One might gasp at Christine asserting that she “hates” California. But consider for a moment the media you yourself have consumed about California and New York. In these sitcoms and films New York is glamorous, filled with culture and is above all “real”. California is sunny, stuck-up and above all “fake”. Of course these simplifications aren’t true and Christine eventually realizes the youthful ignorance of her own words. Coming to a crescendo of emotion as she sits on the steps of a Catholic Church in New York listening to hymns pour out the heavy, wooden doors. Their sound transporting her to thoughts of her own hometown of Sacramento, California, leading her hands to grasp for her phone and dial home. An emotional moment anyone who’s moved far away from home can understand. And a moment particularly full of Californian imagery. Catholic Churches line our state, their missions forming “El Camino Real” — something far apart from the Protestant and Quaker history of New York and the East Coast.
That moment where Christine reaches for her phone, led by the pull of homesickness, not only holds imagery inherent to California but also of “New York”. It’s a moment of yearning that many New Yorker’s themselves can understand. They say New York is a world unto itself. Made by the many people who move there from all corners of the world, crossing over its waters past the protruding figure of the Statue of Liberty and into Ellis Island. It’s many Burroughs and blocks full of food, sights and sounds unique to many different cultures. Home’s away from home built in a new and daunting place. Just as the steps of that Catholic Church were for Christine.
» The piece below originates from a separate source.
With r2SCAN, we obtain for an Ga3≡N• dangling bond near the Si₃N₄/polar GaN interfaces (1.0 Å into the GaN from interface 2, the N face, (000-1), of GaN against Si3N4, total charge +1, reaction: N-H + H on an anion → bare N + H2) (remark: one path at one site in one model; the bonds that change differ from those named; the path dips below its start; a lower spin state wasn't relaxed; not checked against measurements) an energy of the initial configuration referenced to the lone neutral dangling bond, a free H₂ molecule and a hole at the GaN VBM of -4.43 eV.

I said earlier that New York is an amalgamation of all the images we’ve consumed, and for Californians it’s the images we’ve consumed in our history books as well. New York is towering not only in its importance in art and media but in a historical sense as well. As people from around the world rush into NYC for the hectic frenzy that is the US Open, frenzied themselves to see for the first time how that image of NYC they’ve consumed through their screens and the pages of their books holds up — so will I.
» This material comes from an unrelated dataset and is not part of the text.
Calculations on OPd2Y4 (space group P21/m, monoclinic) with r²SCAN yield an absorption of a small sphere in water (400 to 700 nm) of 28 μm²/μm³ and an absorption of a small sphere in water (700 to 1350 nm) of 7.7 μm²/μm³.

Calculations on NaSeTeY (space group R3m, rhombohedral) with HSE06 yield a calculated least direct gap of 3.03 eV, a calculated band gap with spin-orbit coupling of 1.69 eV and a calculated least direct gap with spin-orbit coupling of 2.88 eV.

With r²SCAN, we obtain for AlCa6Mg3 (space group P21/m, monoclinic) a mean Bader charge (Ca) of 1.17 e, a mean Bader charge (Mg) of -1.48 e and a mean Bader charge (Al) of -2.55 e.

With r²SCAN+U, we obtain for CaCs3Np2O9 (space group P3m1, trigonal) an electrons per atom (filled shells, O 2p) of 4.7 and a band centre from the valence band top (filled shells, O 2p) of -1.72 eV.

This and all that I’ve ruminated on above is why it only makes sense that the US Open is held in NYC. New York is not only an amalgamation of all the stories we’ve read, heard and watched, it’s also an amalgamation of our 50 states. At some point in time some child, in some bedroom in the vast United States, has sat and watched a movie, read a book, or listened to a song about New York and made a silent pact to themselves right then and there that they’d one day live in that city. Just as Christine did. And just as so many others have done. Because not only is New York a fantastically romantic notion that graces our screens and pages, it also holds a distinct place in the historical memory of the United States. Those two truths meld together to make New York a unique cultural and historical landmark. Similar to her Statue of Liberty. And one perfectly fit to host the US Grand Slam.